The stock has tripled in a few months and was recently ranked No. 1 in
Forbes China 200 small- to mid-cap company survey and has
Deloitte as its auditor.
Yet yesterday, a negative report by
Muddy Waters research lopped more than 30% off the value of the stock on more than 10 times daily volume. This follows closely after a similar report by
Citron Research which dropped the stock by 15-20%. As of now the stock is off by more than 50% from its highs of just a week ago.
China Agritech(CAGC) was also the subject of a short report,
dragging its stock down by around 10%.
The purpose of this article is not to express an opinion on the validity of CCME, but is rather to point out how investors can (and should) reduce their risk in these types of situations.
I have received a large number of emails on CCME in the past two days. Most of it, I find very concerning. The concerns are not regarding CCME itself, but regarding investors' excessive risk-taking with this stock. One investor told me that even after the first short report by Citron that CCME still comprised 40% of his portfolio. Another investor told me that at a price of $17.50 he was aggressively selling naked puts to "capture the excessive volatility."
The stock traded as low as $10.31 with put option prices increasing by as much as 3-5 times. Everyone had the right to make their own investment decisions, but these decisions clearly reflect excessive confidence in a single stock which is always very dangerous.
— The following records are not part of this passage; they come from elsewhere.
Relaxed structures from a DFT study of these cases:
- a single Ir adatom on Al(111)
- a 2-atom Ir cluster on Al(111)
- a 3-atom Ir cluster on Al(111)

They can include metastable forms and reference structures, such as a clean host or a free molecule. Learned potentials proposed many of the starting structures, and made any amorphous part.

A slab (Al64Ir), relaxed in r2SCAN+rVV10 with the first 32 atoms held:
65
Lattice="11.284 0 0 5.642 9.7722 0 0 0 25.4" pbc="T T F"
Al 1.41 0.814 2
Al 4.232 0.814 2
Al 7.052 0.814 2
Al 9.874 0.814 2
Al 2.821 3.257 2
Al 5.642 3.257 2
Al 8.463 3.257 2
Al 11.284 3.257 2
Al 4.232 5.7 2
Al 7.052 5.7 2
Al 9.874 5.7 2
Al 12.694 5.7 2
Al 5.642 8.143 2
Al 8.463 8.143 2
Al 11.284 8.143 2
Al 14.105 8.143 2
Al 2.821 1.629 4.303
Al 5.642 1.629 4.303
Al 8.463 1.629 4.303
Al 11.284 1.629 4.303
Al 4.232 4.072 4.303
Al 7.052 4.072 4.303
Al 9.874 4.072 4.303
Al 12.694 4.072 4.303
Al 5.642 6.515 4.303
Al 8.463 6.515 4.303
Al 11.284 6.515 4.303
Al 14.105 6.515 4.303
Al 7.052 8.958 4.303
Al 9.874 8.958 4.303
Al 12.694 8.958 4.303
Al 15.516 8.958 4.303
Al 7.087 7.309 6.547
Al 12.663 7.309 6.547
Al 2.833 0.018 6.569
Al 5.635 0.019 6.569
Al 8.468 0.024 6.614
Al 11.281 0.022 6.616
Al 9.874 2.412 6.616
Al 4.234 2.485 6.593
Al 7.045 2.466 6.589
Al 12.704 2.464 6.591
Al 5.633 4.924 6.636
Al 8.472 4.865 6.583
Al 11.277 4.864 6.583
Al 14.118 4.923 6.634
Al 9.875 7.319 6.561
Al 15.517 7.338 6.583
Al 5.953 8.157 8.806
Al 13.801 8.157 8.807
Al 1.481 0.865 8.888
Al 4.233 0.869 8.884
Al 6.986 0.864 8.886
Al 8.485 3.172 8.927
Al 11.265 3.172 8.929
Al 2.842 3.334 8.933
Al 5.628 3.333 8.931
Al 12.615 5.65 8.895
Al 7.138 5.651 8.896
Al 9.877 5.658 8.893
Al 8.562 8.15 8.873
Al 11.19 8.153 8.874
Al 4.236 5.894 9.146
Al 9.875 0.592 9.221
Ir 15.52 8.097 10.328

A slab (Al64Ir), relaxed in RPBE with the first 32 atoms held:
65
Lattice="11.4993 0 0 5.7497 9.9587 0 0 0 25.8846" pbc="T T F"
Al 1.437 0.83 2.038
Al 4.313 0.83 2.038
Al 7.187 0.83 2.038
Al 10.062 0.83 2.038
Al 2.875 3.319 2.038
Al 5.75 3.319 2.038
Al 8.624 3.319 2.038
Al 11.499 3.319 2.038
Al 4.313 5.809 2.038
Al 7.187 5.809 2.038
Al 10.062 5.809 2.038
Al 12.936 5.809 2.038
Al 5.75 8.298 2.038
Al 8.625 8.298 2.038
Al 11.499 8.298 2.038
Al 14.374 8.298 2.038
Al 2.875 1.66 4.385
Al 5.75 1.66 4.385
Al 8.625 1.66 4.385
Al 11.499 1.66 4.385
Al 4.313 4.15 4.385
Al 7.187 4.15 4.385
Al 10.062 4.15 4.385
Al 12.936 4.15 4.385
Al 5.75 6.639 4.385
Al 8.625 6.639 4.385
Al 11.499 6.639 4.385
Al 14.374 6.639 4.385
Al 7.187 9.129 4.385
Al 10.062 9.129 4.385
Al 12.936 9.129 4.385
Al 15.812 9.129 4.385
Al 2.884 0.016 6.667
Al 5.74 0.017 6.667
Al 8.634 0.018 6.737
Al 11.489 0.019 6.737
Al 4.312 2.532 6.693
Al 7.179 2.51 6.691
Al 10.062 2.452 6.72
Al 12.945 2.51 6.691
Al 5.734 5.02 6.74
Al 8.634 4.954 6.686
Al 11.489 4.954 6.686
Al 14.389 5.019 6.739
Al 7.217 7.448 6.657
Al 12.907 7.447 6.657
Al 10.062 7.459 6.663
Al 15.811 7.478 6.711
Al 1.509 0.886 9.02
Al 4.312 0.887 9.009
Al 7.116 0.886 9.02
Al 7.271 5.753 9.034
Al 10.062 5.77 9.032
Al 12.853 5.753 9.033
Al 6.069 8.315 8.973
Al 8.727 8.311 9.007
Al 11.397 8.311 9.007
Al 14.054 8.315 8.973
Al 8.647 3.228 9.065
Al 11.476 3.228 9.064
Al 2.895 3.401 9.068
Al 5.729 3.401 9.069
Al 4.313 6.025 9.331
Al 10.062 0.588 9.406
Ir 15.811 8.254 10.515

A slab (Al64Ir), relaxed in PBEsol with the first 32 atoms held:
65
Lattice="11.3542 0 0 5.6771 9.833 0 0 0 25.558" pbc="T T F"
Al 1.419 0.819 2.012
Al 4.258 0.819 2.012
Al 7.096 0.819 2.012
Al 9.935 0.819 2.012
Al 2.838 3.277 2.012
Al 5.677 3.277 2.012
Al 8.516 3.277 2.012
Al 11.354 3.277 2.012
Al 4.258 5.735 2.012
Al 7.096 5.735 2.012
Al 9.935 5.735 2.012
Al 12.773 5.735 2.012
Al 5.677 8.194 2.012
Al 8.516 8.194 2.012
Al 11.354 8.194 2.012
Al 14.193 8.194 2.012
Al 2.838 1.639 4.33
Al 5.677 1.639 4.33
Al 8.516 1.639 4.33
Al 11.354 1.639 4.33
Al 4.258 4.097 4.33
Al 7.096 4.097 4.33
Al 9.935 4.097 4.33
Al 12.773 4.097 4.33
Al 5.677 6.556 4.33
Al 8.516 6.556 4.33
Al 11.354 6.556 4.33
Al 14.193 6.556 4.33
Al 7.096 9.014 4.33
Al 9.935 9.014 4.33
Al 12.773 9.014 4.33
Al 15.613 9.014 4.33
Al 2.848 0.017 6.596
Al 5.668 0.017 6.596
Al 9.935 2.423 6.648
Al 4.258 2.499 6.62
Al 7.087 2.479 6.618
Al 12.783 2.479 6.618
Al 8.524 4.892 6.613
Al 11.345 4.892 6.613
Al 7.13 7.352 6.577
Al 9.935 7.364 6.589
Al 12.74 7.352 6.577
Al 15.612 7.384 6.628
Al 8.522 0.022 6.653
Al 11.348 0.022 6.653
Al 5.663 4.956 6.667
Al 14.207 4.955 6.666
Al 13.876 8.208 8.85
Al 1.487 0.871 8.926
Al 4.258 0.874 8.916
Al 7.029 0.871 8.926
Al 7.178 5.683 8.938
Al 9.935 5.694 8.933
Al 12.693 5.683 8.937
Al 5.995 8.209 8.85
Al 8.617 8.203 8.911
Al 11.254 8.203 8.91
Al 8.537 3.188 8.966
Al 11.332 3.188 8.966
Al 2.858 3.354 8.969
Al 5.659 3.354 8.969
Al 4.259 5.938 9.216
Al 9.935 0.581 9.288
Ir 15.612 8.144 10.365

A slab (Al64Ir2), relaxed in r2SCAN+rVV10 with the first 32 atoms held:
66
Lattice="11.284 0 0 5.642 9.7722 0 0 0 25.4" pbc="T T F"
Al 1.41 0.814 2
Al 4.232 0.814 2
Al 7.052 0.814 2
Al 9.874 0.814 2
Al 2.821 3.257 2
Al 5.642 3.257 2
Al 8.463 3.257 2
Al 11.284 3.257 2
Al 4.232 5.7 2
Al 7.052 5.7 2
Al 9.874 5.7 2
Al 12.694 5.7 2
Al 5.642 8.143 2
Al 8.463 8.143 2
Al 11.284 8.143 2
Al 14.105 8.143 2
Al 2.821 1.629 4.303
Al 5.642 1.629 4.303
Al 8.463 1.629 4.303
Al 11.284 1.629 4.303
Al 4.232 4.072 4.303
Al 7.052 4.072 4.303
Al 9.874 4.072 4.303
Al 12.694 4.072 4.303
Al 5.642 6.515 4.303
Al 8.463 6.515 4.303
Al 11.284 6.515 4.303
Al 14.105 6.515 4.303
Al 7.052 8.958 4.303
Al 9.874 8.958 4.303
Al 12.694 8.958 4.303
Al 15.516 8.958 4.303
Al 8.503 4.889 6.525
Al 12.702 7.325 6.549
Al 14.167 9.757 6.54
Al 2.808 0 6.557
Al 5.682 0.025 6.572
Al 4.185 2.421 6.552
Al 7.058 2.415 6.553
Al 12.637 2.435 6.58
Al 2.812 4.859 6.597
Al 5.686 4.852 6.627
Al 11.267 4.853 6.648
Al 4.274 7.286 6.587
Al 7.079 7.272 6.645
Al 9.884 7.366 6.57
Al 5.651 9.741 6.565
Al 9.885 2.365 7.211
Al 4.198 0.807 8.826
Al 7.904 3.625 8.829
Al 5.349 3.19 8.893
Al 2.605 3.254 8.932
Al 4.306 5.654 8.908
Al 12.768 5.785 8.888
Al 9.996 6.012 8.889
Al 14.172 8.038 8.868
Al 5.702 8.12 8.914
Al 8.474 8.311 8.887
Al 11.422 8.343 8.851
Al 7.602 0.903 8.977
Al 11.875 1.224 8.979
Ir 9.707 2.17 9.679
Al 7.096 6.065 9.889
Al 11.352 3.897 10.15
Al 15.49 9.701 10.452
Ir 9.008 4.744 10.553

A slab (Al64Ir2), relaxed in RPBE with the first 32 atoms held:
66
Lattice="11.4993 0 0 5.7497 9.9587 0 0 0 25.8846" pbc="T T F"
Al 1.437 0.83 2.038
Al 4.313 0.83 2.038
Al 7.187 0.83 2.038
Al 10.062 0.83 2.038
Al 2.875 3.319 2.038
Al 5.75 3.319 2.038
Al 8.624 3.319 2.038
Al 11.499 3.319 2.038
Al 4.313 5.809 2.038
Al 7.187 5.809 2.038
Al 10.062 5.809 2.038
Al 12.936 5.809 2.038
Al 5.75 8.298 2.038
Al 8.625 8.298 2.038
Al 11.499 8.298 2.038
Al 14.374 8.298 2.038
Al 2.875 1.66 4.385
Al 5.75 1.66 4.385
Al 8.625 1.66 4.385
Al 11.499 1.66 4.385
Al 4.313 4.15 4.385
Al 7.187 4.15 4.385
Al 10.062 4.15 4.385
Al 12.936 4.15 4.385
Al 5.75 6.639 4.385
Al 8.625 6.639 4.385
Al 11.499 6.639 4.385
Al 14.374 6.639 4.385
Al 7.187 9.129 4.385
Al 10.062 9.129 4.385
Al 12.936 9.129 4.385
Al 15.812 9.129 4.385
Al 2.863 0.012 6.668
Al 5.803 0.029 6.671
Al 4.267 2.472 6.652
Al 7.212 2.459 6.677
Al 12.865 2.478 6.688
Al 5.794 4.947 6.713
Al 8.659 4.976 6.667
Al 14.358 4.953 6.694
Al 4.363 7.429 6.693
Al 10.072 7.503 6.679
Al 12.95 7.465 6.653
Al 5.765 9.931 6.69
Al 14.455 9.951 6.654
Al 11.466 4.93 6.788
Al 7.214 7.404 6.766
Al 10.092 2.405 7.368
Al 4.321 0.834 8.953
Al 2.656 3.298 9.048
Al 5.471 3.264 9.01
Al 8.077 3.658 9.02
Al 4.419 5.765 9.024
Al 13.035 5.898 9.016
Al 14.476 8.181 9.017
Al 8.642 8.514 9.021
Al 11.687 8.522 8.994
Al 7.816 0.884 9.136
Al 12.119 1.224 9.149
Al 10.209 6.189 9.073
Al 5.843 8.27 9.077
Ir 9.915 2.184 9.866
Al 7.321 6.195 9.985
Al 11.561 3.983 10.209
Al 15.823 9.854 10.638
Ir 9.22 4.836 10.731

A slab (Al64Ir2), relaxed in PBEsol with the first 32 atoms held:
66
Lattice="11.3542 0 0 5.6771 9.833 0 0 0 25.558" pbc="T T F"
Al 1.419 0.819 2.012
Al 4.258 0.819 2.012
Al 7.096 0.819 2.012
Al 9.935 0.819 2.012
Al 2.838 3.277 2.012
Al 5.677 3.277 2.012
Al 8.516 3.277 2.012
Al 11.354 3.277 2.012
Al 4.258 5.735 2.012
Al 7.096 5.735 2.012
Al 9.935 5.735 2.012
Al 12.773 5.735 2.012
Al 5.677 8.194 2.012
Al 8.516 8.194 2.012
Al 11.354 8.194 2.012
Al 14.193 8.194 2.012
Al 2.838 1.639 4.33
Al 5.677 1.639 4.33
Al 8.516 1.639 4.33
Al 11.354 1.639 4.33
Al 4.258 4.097 4.33
Al 7.096 4.097 4.33
Al 9.935 4.097 4.33
Al 12.773 4.097 4.33
Al 5.677 6.556 4.33
Al 8.516 6.556 4.33
Al 11.354 6.556 4.33
Al 14.193 6.556 4.33
Al 7.096 9.014 4.33
Al 9.935 9.014 4.33
Al 12.773 9.014 4.33
Al 15.613 9.014 4.33
Al 2.82 0.009 6.597
Al 5.725 0.029 6.605
Al 4.212 2.444 6.58
Al 7.106 2.421 6.577
Al 12.715 2.451 6.609
Al 2.831 4.894 6.621
Al 8.559 4.927 6.561
Al 4.304 7.331 6.618
Al 9.945 7.42 6.597
Al 12.784 7.372 6.578
Al 5.687 9.8 6.61
Al 14.267 9.821 6.585
Al 5.729 4.884 6.66
Al 11.337 4.872 6.699
Al 7.122 7.312 6.69
Al 9.969 2.384 7.228
Al 7.964 3.618 8.837
Al 4.234 0.823 8.858
Al 5.392 3.215 8.931
Al 4.347 5.696 8.939
Al 12.858 5.828 8.916
Al 10.062 6.081 8.924
Al 14.271 8.086 8.907
Al 8.522 8.385 8.933
Al 11.51 8.405 8.899
Al 7.662 0.892 9.029
Al 11.963 1.212 9.025
Al 2.617 3.267 8.951
Al 5.752 8.17 8.962
Ir 9.768 2.163 9.694
Al 7.183 6.075 9.824
Al 11.402 3.92 10.067
Al 15.602 9.751 10.475
Ir 9.08 4.746 10.554

A slab (Al64Ir3), relaxed in r2SCAN+rVV10 with the first 32 atoms held:
67
Lattice="11.284 0 0 5.642 9.7722 0 0 0 25.4" pbc="T T F"
Al 1.41 0.814 2
Al 4.232 0.814 2
Al 7.052 0.814 2
Al 9.874 0.814 2
Al 2.821 3.257 2
Al 5.642 3.257 2
Al 8.463 3.257 2
Al 11.284 3.257 2
Al 4.232 5.7 2
Al 7.052 5.7 2
Al 9.874 5.7 2
Al 12.694 5.7 2
Al 5.642 8.143 2
Al 8.463 8.143 2
Al 11.284 8.143 2
Al 14.105 8.143 2
Al 2.821 1.629 4.303
Al 5.642 1.629 4.303
Al 8.463 1.629 4.303
Al 11.284 1.629 4.303
Al 4.232 4.072 4.303
Al 7.052 4.072 4.303
Al 9.874 4.072 4.303
Al 12.694 4.072 4.303
Al 5.642 6.515 4.303
Al 8.463 6.515 4.303
Al 11.284 6.515 4.303
Al 14.105 6.515 4.303
Al 7.052 8.958 4.303
Al 9.874 8.958 4.303
Al 12.694 8.958 4.303
Al 15.516 8.958 4.303
Al 7.129 2.346 6.525
Al 9.913 2.429 6.527
Al 5.589 4.984 6.523
Al 7.044 7.358 6.532
Al 15.456 7.358 6.546
Al 1.45 2.466 6.629
Al 2.83 4.891 6.639
Al 8.393 4.859 6.619
Al 11.273 4.896 6.569
Al 9.878 7.279 6.551
Al 12.68 7.31 6.566
Al 14.077 9.726 6.559
Al 8.464 9.751 6.594
Al 11.305 9.753 6.626
Al 16.89 9.766 6.588
Al 4.267 2.45 6.656
Ir 8.578 3.154 8.587
Al 5.916 3.364 8.592
Ir 6.938 5.886 8.585
Al 4.191 0.587 8.932
Al 1.391 0.833 8.903
Al 9.832 0.896 8.856
Al 11.245 3.252 8.876
Al 9.613 5.548 8.905
Al 12.637 5.623 8.903
Al 4.215 5.849 8.884
Al 8.389 8.016 8.858
Al 11.197 7.96 8.889
Al 5.646 8.154 8.855
Al 14.075 8.21 8.893
Al 7.069 0.856 8.977
Al 3.047 3.244 9.292
Al 7.444 4.248 10.565
Ir 5.013 4.288 10.55
Al 5.146 1.967 10.935

A slab (Al64Ir3), relaxed in RPBE with the first 32 atoms held:
67
Lattice="11.4993 0 0 5.7497 9.9587 0 0 0 25.8846" pbc="T T F"
Al 1.437 0.83 2.038
Al 4.313 0.83 2.038
Al 7.187 0.83 2.038
Al 10.062 0.83 2.038
Al 2.875 3.319 2.038
Al 5.75 3.319 2.038
Al 8.624 3.319 2.038
Al 11.499 3.319 2.038
Al 4.313 5.809 2.038
Al 7.187 5.809 2.038
Al 10.062 5.809 2.038
Al 12.936 5.809 2.038
Al 5.75 8.298 2.038
Al 8.625 8.298 2.038
Al 11.499 8.298 2.038
Al 14.374 8.298 2.038
Al 2.875 1.66 4.385
Al 5.75 1.66 4.385
Al 8.625 1.66 4.385
Al 11.499 1.66 4.385
Al 4.313 4.15 4.385
Al 7.187 4.15 4.385
Al 10.062 4.15 4.385
Al 12.936 4.15 4.385
Al 5.75 6.639 4.385
Al 8.625 6.639 4.385
Al 11.499 6.639 4.385
Al 14.374 6.639 4.385
Al 7.187 9.129 4.385
Al 10.062 9.129 4.385
Al 12.936 9.129 4.385
Al 15.812 9.129 4.385
Al 7.274 2.378 6.639
Al 10.108 2.482 6.627
Al 5.686 5.094 6.631
Al 7.183 7.503 6.629
Al 1.484 2.511 6.724
Al 8.543 4.954 6.727
Al 11.491 4.992 6.672
Al 10.067 7.413 6.654
Al 12.918 7.452 6.671
Al 15.742 7.499 6.654
Al 8.629 9.941 6.702
Al 14.341 9.909 6.662
Al 17.21 9.955 6.686
Al 4.358 2.499 6.791
Al 2.894 4.978 6.765
Al 11.515 9.942 6.763
Ir 8.752 3.233 8.709
Al 6.065 3.455 8.714
Ir 7.06 6.007 8.703
Al 1.402 0.86 9.036
Al 10.014 0.933 8.978
Al 11.462 3.331 8.997
Al 9.781 5.653 9.048
Al 12.9 5.718 9.04
Al 11.408 8.082 9.032
Al 8.544 8.15 8.993
Al 5.756 8.314 8.973
Al 14.35 8.376 9.025
Al 4.242 0.547 9.111
Al 4.307 5.966 9.066
Al 7.221 0.885 9.16
Al 3.166 3.262 9.457
Ir 5.127 4.335 10.72
Al 7.6 4.335 10.734
Al 5.346 1.966 11.061

A slab (Al64Ir3), relaxed in PBEsol with the first 32 atoms held:
67
Lattice="11.3542 0 0 5.6771 9.833 0 0 0 25.558" pbc="T T F"
Al 1.419 0.819 2.012
Al 4.258 0.819 2.012
Al 7.096 0.819 2.012
Al 9.935 0.819 2.012
Al 2.838 3.277 2.012
Al 5.677 3.277 2.012
Al 8.516 3.277 2.012
Al 11.354 3.277 2.012
Al 4.258 5.735 2.012
Al 7.096 5.735 2.012
Al 9.935 5.735 2.012
Al 12.773 5.735 2.012
Al 5.677 8.194 2.012
Al 8.516 8.194 2.012
Al 11.354 8.194 2.012
Al 14.193 8.194 2.012
Al 2.838 1.639 4.33
Al 5.677 1.639 4.33
Al 8.516 1.639 4.33
Al 11.354 1.639 4.33
Al 4.258 4.097 4.33
Al 7.096 4.097 4.33
Al 9.935 4.097 4.33
Al 12.773 4.097 4.33
Al 5.677 6.556 4.33
Al 8.516 6.556 4.33
Al 11.354 6.556 4.33
Al 14.193 6.556 4.33
Al 7.096 9.014 4.33
Al 9.935 9.014 4.33
Al 12.773 9.014 4.33
Al 15.613 9.014 4.33
Al 5.616 5.024 6.548
Al 7.184 2.35 6.551
Al 9.981 2.446 6.551
Al 11.341 4.93 6.6
Al 9.94 7.322 6.584
Al 7.09 7.406 6.557
Al 12.754 7.356 6.598
Al 15.545 7.406 6.575
Al 8.517 9.811 6.629
Al 14.163 9.783 6.59
Al 16.996 9.827 6.618
Al 1.462 2.481 6.657
Al 4.296 2.464 6.698
Al 2.85 4.917 6.686
Al 8.435 4.891 6.65
Al 11.374 9.814 6.678
Ir 8.631 3.179 8.596
Al 5.976 3.393 8.599
Ir 6.968 5.914 8.6
Al 1.396 0.847 8.946
Al 9.89 0.915 8.885
Al 11.307 3.287 8.902
Al 9.649 5.575 8.949
Al 12.721 5.657 8.943
Al 4.249 5.904 8.935
Al 8.434 8.044 8.898
Al 11.26 8.001 8.936
Al 5.689 8.202 8.882
Al 14.163 8.273 8.926
Al 4.202 0.567 8.992
Al 7.13 0.883 9.05
Al 3.101 3.257 9.352
Ir 5.066 4.309 10.563
Al 7.503 4.277 10.585
Al 5.256 1.975 10.936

It is my belief that a big contributor to the size and speed of the decline was the fact that many bullish investors held huge positions on margin. Everyone knows that margin magnifies both gains and losses -- that is nothing new. But what some people fail to realize is that their broker can change the maintenance margin on a whim, resulting in an immediate margin call and potentially an immediate involuntary liquidation of stock, permanently locking in a loss even if the stock rebounds.